#### Work request:
Pull out every line below that contains the word "next".
************
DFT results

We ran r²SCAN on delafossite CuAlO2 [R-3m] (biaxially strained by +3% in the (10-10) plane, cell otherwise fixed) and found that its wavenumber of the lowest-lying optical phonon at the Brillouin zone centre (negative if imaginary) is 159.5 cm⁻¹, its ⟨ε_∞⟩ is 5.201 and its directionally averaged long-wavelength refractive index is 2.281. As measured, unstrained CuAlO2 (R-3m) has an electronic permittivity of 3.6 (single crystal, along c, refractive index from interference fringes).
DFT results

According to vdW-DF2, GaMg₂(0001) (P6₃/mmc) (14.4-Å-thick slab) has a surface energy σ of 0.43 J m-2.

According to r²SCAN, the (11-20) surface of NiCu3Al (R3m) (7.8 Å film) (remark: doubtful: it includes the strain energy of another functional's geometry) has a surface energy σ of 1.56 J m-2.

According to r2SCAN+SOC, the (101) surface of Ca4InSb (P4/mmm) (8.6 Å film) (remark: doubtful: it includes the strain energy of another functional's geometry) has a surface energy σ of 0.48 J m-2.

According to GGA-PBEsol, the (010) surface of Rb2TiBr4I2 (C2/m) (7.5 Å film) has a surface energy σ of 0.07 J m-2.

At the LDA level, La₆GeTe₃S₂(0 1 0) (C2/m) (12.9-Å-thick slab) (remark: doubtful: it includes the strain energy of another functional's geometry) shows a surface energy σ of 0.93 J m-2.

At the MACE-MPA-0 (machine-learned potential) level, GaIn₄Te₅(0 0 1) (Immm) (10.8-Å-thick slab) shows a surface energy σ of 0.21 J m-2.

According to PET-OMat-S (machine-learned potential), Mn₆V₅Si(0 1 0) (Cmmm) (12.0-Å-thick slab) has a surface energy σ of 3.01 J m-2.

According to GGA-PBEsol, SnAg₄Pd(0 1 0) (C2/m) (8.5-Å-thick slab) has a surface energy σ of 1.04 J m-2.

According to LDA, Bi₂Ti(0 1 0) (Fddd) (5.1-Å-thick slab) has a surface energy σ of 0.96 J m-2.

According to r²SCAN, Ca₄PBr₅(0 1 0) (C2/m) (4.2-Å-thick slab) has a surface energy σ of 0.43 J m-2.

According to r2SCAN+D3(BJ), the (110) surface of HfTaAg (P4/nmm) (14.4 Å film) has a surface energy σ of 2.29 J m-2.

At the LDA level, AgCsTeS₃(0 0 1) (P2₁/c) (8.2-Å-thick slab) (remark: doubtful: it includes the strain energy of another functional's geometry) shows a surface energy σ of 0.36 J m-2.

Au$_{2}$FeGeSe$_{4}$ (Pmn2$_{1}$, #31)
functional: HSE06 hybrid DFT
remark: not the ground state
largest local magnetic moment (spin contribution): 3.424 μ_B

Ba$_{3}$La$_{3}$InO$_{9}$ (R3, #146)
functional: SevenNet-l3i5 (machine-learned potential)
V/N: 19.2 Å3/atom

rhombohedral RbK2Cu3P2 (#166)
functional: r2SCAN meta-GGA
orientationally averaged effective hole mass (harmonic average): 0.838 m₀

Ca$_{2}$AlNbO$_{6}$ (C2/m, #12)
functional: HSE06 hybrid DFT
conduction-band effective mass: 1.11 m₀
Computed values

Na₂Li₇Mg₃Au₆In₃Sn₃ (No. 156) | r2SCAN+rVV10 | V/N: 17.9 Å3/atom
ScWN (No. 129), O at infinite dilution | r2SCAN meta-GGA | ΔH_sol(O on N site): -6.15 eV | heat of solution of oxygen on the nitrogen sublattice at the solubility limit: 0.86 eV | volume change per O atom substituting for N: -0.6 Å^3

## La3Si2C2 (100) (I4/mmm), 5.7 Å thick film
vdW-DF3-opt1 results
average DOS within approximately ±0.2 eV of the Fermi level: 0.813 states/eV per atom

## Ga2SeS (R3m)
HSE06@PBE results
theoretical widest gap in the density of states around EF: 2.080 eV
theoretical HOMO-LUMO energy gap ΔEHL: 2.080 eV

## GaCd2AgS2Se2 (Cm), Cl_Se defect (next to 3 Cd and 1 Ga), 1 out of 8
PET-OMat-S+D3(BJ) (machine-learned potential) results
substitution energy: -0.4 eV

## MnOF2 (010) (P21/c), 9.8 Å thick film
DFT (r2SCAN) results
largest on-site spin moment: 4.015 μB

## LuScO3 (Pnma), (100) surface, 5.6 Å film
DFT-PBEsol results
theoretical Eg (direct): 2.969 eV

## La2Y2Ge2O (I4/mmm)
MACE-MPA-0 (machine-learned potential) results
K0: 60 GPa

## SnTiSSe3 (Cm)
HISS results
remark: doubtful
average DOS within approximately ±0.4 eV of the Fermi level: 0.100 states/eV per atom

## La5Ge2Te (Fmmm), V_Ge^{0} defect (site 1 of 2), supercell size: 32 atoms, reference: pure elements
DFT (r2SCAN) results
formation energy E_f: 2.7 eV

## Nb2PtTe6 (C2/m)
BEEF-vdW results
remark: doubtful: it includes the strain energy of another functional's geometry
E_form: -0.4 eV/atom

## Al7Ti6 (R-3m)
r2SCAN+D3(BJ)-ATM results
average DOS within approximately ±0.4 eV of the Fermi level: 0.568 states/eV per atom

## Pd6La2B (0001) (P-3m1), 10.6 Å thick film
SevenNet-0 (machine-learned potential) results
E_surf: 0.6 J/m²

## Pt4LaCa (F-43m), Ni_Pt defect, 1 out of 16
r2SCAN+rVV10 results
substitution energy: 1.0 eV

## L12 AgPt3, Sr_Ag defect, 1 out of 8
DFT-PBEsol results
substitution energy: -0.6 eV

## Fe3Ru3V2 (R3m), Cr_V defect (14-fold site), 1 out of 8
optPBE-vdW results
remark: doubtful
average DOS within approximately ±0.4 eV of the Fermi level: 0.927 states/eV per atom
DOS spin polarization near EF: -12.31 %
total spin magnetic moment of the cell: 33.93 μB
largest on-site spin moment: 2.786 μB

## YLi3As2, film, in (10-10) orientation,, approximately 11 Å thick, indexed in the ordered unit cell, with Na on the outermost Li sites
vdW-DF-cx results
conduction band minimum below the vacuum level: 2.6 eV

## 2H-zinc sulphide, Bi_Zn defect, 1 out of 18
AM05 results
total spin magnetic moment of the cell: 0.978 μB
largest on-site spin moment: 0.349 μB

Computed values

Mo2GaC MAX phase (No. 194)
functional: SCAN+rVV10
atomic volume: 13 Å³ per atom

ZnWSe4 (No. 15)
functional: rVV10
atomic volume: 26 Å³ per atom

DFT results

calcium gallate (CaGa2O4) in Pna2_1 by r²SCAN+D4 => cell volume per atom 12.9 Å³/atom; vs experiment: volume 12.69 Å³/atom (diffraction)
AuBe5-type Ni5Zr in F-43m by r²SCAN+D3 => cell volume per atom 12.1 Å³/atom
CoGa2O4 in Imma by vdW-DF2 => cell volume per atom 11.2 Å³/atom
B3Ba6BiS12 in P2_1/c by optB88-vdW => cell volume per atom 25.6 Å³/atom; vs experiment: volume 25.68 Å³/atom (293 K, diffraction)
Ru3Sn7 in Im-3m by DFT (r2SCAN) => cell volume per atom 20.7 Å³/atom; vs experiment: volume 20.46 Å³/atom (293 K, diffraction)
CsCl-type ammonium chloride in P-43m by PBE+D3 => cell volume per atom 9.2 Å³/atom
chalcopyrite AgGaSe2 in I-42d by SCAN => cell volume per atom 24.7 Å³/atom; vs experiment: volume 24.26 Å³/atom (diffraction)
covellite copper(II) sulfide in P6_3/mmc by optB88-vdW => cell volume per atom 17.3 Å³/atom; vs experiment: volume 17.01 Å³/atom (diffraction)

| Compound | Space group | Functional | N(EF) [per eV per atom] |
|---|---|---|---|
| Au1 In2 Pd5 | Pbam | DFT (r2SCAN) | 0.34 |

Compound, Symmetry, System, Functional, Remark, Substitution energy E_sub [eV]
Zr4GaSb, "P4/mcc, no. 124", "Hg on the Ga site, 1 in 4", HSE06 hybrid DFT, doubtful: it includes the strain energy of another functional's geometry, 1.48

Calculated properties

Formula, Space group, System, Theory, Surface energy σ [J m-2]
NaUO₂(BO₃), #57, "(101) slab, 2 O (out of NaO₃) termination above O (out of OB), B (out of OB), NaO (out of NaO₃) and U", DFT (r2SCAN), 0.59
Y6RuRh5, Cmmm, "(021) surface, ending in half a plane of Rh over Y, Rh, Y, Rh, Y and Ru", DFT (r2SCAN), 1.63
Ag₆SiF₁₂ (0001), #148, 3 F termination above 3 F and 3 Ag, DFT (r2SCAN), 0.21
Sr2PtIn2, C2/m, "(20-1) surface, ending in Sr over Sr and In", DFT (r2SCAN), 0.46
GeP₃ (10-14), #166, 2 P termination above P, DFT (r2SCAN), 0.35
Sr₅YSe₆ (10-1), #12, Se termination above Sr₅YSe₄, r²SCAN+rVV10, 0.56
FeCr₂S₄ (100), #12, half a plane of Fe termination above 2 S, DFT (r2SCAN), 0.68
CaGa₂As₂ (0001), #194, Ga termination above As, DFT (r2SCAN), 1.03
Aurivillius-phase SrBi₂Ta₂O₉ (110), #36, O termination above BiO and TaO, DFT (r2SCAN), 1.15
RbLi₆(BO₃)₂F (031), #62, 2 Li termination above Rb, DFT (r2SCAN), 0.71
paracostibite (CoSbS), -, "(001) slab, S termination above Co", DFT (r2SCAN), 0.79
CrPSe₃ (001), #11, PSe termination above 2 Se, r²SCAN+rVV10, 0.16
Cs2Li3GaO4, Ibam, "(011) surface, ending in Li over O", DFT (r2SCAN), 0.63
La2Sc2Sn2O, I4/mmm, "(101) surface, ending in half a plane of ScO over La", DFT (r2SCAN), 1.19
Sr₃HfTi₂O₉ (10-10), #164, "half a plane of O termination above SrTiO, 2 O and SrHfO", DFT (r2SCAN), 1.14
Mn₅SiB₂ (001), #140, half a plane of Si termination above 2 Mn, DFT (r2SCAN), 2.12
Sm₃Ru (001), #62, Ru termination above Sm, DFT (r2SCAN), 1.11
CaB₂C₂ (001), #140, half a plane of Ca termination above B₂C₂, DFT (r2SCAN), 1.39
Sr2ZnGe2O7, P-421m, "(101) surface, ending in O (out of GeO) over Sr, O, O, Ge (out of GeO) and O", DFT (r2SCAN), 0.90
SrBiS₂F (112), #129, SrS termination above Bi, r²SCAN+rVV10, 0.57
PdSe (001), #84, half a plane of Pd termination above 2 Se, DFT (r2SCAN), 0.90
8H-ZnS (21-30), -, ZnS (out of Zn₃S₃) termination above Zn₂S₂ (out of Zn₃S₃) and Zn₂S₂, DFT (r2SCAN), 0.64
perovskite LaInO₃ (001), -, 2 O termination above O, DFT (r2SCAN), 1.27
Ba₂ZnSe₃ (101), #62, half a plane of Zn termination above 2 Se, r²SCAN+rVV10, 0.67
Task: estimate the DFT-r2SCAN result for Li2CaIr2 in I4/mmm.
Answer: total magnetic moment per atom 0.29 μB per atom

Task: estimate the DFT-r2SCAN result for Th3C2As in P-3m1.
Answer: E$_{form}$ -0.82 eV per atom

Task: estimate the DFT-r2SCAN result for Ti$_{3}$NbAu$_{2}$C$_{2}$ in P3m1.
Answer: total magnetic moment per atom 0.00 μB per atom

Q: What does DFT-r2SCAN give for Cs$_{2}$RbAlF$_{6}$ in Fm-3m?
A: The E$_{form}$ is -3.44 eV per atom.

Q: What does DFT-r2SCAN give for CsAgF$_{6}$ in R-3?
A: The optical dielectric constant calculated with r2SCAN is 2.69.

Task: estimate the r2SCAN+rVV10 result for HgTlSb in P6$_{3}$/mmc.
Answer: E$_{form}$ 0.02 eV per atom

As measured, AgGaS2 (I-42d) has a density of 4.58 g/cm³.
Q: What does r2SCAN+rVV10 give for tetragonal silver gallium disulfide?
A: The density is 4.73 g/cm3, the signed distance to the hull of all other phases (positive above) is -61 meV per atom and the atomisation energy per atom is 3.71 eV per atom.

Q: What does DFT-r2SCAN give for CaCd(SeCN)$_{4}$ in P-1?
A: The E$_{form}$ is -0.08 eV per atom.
************
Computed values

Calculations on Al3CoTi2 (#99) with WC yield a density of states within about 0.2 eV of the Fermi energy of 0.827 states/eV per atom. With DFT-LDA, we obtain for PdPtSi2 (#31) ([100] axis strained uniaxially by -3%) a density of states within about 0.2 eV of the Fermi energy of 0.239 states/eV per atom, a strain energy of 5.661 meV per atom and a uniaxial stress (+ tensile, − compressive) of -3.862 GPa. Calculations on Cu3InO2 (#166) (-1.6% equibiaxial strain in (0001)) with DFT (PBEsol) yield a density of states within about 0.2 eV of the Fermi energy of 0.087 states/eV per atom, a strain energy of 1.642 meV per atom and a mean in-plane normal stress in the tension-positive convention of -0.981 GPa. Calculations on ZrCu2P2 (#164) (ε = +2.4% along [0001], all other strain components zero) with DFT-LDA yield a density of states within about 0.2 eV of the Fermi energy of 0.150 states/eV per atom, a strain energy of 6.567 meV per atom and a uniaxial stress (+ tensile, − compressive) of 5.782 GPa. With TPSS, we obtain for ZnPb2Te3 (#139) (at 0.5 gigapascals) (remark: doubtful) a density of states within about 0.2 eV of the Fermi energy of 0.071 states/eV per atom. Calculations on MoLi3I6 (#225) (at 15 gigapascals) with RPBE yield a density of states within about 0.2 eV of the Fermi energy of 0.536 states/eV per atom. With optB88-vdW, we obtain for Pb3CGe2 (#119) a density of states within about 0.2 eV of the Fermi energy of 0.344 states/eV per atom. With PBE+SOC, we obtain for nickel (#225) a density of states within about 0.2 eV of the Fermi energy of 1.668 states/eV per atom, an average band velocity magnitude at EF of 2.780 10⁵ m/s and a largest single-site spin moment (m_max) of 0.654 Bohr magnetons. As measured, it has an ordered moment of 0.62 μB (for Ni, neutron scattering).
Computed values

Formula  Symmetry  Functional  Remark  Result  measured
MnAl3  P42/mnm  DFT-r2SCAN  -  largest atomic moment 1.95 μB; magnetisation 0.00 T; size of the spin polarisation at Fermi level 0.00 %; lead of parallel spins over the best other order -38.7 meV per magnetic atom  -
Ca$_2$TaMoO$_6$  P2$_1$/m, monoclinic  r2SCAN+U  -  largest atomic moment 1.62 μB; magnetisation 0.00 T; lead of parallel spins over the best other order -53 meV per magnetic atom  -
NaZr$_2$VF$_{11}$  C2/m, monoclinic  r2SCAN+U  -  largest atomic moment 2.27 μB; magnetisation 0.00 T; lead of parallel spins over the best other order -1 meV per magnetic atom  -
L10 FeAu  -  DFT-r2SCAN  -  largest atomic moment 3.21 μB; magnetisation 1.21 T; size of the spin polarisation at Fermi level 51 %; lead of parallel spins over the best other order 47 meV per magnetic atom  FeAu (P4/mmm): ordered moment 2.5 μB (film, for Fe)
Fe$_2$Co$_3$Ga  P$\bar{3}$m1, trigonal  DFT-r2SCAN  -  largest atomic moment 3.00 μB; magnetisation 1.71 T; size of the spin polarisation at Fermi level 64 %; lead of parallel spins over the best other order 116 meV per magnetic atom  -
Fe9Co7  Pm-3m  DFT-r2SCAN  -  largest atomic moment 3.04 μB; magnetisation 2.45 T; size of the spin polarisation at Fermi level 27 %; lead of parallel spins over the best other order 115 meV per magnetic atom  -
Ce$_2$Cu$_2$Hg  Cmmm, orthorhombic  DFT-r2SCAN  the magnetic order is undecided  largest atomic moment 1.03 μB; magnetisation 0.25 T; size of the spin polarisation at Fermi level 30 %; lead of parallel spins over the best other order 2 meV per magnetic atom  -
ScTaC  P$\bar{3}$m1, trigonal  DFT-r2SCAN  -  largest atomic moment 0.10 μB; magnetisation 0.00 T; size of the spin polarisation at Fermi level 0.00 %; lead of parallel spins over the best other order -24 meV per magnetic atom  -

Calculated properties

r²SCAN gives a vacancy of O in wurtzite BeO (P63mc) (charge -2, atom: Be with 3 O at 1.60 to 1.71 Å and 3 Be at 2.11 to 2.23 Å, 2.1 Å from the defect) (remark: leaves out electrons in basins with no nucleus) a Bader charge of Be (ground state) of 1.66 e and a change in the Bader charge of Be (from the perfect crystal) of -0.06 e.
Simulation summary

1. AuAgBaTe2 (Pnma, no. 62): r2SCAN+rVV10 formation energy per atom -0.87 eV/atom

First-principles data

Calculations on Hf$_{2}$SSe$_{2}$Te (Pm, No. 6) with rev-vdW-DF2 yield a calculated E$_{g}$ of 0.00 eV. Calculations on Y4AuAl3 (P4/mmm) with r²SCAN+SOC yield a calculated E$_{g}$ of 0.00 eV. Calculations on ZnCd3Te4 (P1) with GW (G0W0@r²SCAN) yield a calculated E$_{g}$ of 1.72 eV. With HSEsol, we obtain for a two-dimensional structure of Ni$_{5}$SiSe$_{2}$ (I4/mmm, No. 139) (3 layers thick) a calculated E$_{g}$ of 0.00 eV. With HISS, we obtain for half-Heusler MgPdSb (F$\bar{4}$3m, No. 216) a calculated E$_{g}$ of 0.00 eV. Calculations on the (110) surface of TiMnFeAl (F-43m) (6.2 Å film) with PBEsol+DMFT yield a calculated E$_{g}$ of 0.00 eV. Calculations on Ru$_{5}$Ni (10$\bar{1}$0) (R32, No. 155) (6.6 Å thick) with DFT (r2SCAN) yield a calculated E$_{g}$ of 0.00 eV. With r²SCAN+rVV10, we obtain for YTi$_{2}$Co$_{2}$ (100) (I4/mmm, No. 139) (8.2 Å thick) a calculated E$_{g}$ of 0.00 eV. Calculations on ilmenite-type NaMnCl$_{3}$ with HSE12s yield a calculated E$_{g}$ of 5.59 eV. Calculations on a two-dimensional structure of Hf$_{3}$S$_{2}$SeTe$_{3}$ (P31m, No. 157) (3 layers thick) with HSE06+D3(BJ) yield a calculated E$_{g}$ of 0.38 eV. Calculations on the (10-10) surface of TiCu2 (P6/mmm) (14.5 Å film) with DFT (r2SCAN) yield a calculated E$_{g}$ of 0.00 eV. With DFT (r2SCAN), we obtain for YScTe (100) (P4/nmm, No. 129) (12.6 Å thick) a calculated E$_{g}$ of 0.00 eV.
************
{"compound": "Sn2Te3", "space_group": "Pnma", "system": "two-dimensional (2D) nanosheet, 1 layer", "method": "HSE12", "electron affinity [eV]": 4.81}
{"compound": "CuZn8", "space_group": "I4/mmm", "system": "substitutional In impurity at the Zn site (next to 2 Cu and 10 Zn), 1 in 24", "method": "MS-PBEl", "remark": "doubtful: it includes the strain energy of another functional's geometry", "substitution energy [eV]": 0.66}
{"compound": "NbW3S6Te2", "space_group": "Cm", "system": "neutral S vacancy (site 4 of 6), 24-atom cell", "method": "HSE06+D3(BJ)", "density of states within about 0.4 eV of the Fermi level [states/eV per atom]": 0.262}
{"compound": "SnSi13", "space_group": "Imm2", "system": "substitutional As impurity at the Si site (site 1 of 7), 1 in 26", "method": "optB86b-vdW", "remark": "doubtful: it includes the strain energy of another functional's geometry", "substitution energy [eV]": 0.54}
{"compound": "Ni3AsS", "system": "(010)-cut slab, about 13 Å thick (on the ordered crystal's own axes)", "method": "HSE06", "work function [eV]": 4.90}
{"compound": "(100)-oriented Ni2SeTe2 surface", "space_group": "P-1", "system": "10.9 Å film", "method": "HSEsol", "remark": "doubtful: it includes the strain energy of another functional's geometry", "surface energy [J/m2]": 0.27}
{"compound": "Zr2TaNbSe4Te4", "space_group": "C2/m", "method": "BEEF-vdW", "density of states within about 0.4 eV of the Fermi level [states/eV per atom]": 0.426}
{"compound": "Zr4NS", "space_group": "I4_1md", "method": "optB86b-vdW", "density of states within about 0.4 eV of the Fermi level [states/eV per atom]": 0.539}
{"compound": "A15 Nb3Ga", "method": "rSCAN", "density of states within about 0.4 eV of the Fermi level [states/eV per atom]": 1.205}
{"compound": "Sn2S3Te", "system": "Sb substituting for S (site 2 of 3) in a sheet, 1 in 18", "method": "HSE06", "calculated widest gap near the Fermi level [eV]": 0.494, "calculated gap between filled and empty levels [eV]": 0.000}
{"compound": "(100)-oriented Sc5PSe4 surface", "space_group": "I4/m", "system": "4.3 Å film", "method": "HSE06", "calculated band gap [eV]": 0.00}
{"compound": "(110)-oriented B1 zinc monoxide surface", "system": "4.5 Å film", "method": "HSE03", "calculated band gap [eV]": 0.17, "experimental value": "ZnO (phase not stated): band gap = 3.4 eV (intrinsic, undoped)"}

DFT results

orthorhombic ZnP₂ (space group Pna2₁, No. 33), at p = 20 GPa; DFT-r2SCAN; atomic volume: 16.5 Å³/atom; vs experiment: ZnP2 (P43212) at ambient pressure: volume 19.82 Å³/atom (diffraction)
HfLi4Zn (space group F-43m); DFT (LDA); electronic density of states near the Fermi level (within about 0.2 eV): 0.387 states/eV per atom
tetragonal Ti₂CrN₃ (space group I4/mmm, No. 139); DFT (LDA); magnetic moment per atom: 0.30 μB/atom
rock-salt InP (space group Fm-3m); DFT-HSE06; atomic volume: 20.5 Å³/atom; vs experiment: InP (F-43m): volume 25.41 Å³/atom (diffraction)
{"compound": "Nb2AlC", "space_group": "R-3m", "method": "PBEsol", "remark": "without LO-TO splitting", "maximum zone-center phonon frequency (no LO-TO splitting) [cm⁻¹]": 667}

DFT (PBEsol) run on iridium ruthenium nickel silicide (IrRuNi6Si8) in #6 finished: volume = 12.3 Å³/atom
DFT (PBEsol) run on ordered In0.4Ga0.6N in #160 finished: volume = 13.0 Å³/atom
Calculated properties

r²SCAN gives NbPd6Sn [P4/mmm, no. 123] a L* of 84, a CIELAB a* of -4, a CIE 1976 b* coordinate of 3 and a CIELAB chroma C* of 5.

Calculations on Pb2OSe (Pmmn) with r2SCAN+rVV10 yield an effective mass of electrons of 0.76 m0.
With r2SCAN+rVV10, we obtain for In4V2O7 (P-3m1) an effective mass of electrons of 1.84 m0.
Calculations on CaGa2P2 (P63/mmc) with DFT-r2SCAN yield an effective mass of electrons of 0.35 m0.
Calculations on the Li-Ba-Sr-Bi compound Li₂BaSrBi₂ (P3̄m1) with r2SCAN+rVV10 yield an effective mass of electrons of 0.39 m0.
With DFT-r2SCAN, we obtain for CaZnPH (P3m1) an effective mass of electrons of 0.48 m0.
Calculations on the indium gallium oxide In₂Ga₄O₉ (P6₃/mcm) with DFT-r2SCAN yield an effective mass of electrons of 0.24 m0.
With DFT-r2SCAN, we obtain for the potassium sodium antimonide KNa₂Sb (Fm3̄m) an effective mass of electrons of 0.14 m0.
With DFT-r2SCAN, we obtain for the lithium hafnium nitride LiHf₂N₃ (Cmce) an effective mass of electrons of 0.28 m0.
************
#### Expected answer:
## GaCd2AgS2Se2 (Cm), Cl_Se defect (next to 3 Cd and 1 Ga), 1 out of 8
{"compound": "CuZn8", "space_group": "I4/mmm", "system": "substitutional In impurity at the Zn site (next to 2 Cu and 10 Zn), 1 in 24", "method": "MS-PBEl", "remark": "doubtful: it includes the strain energy of another functional's geometry", "substitution energy [eV]": 0.66}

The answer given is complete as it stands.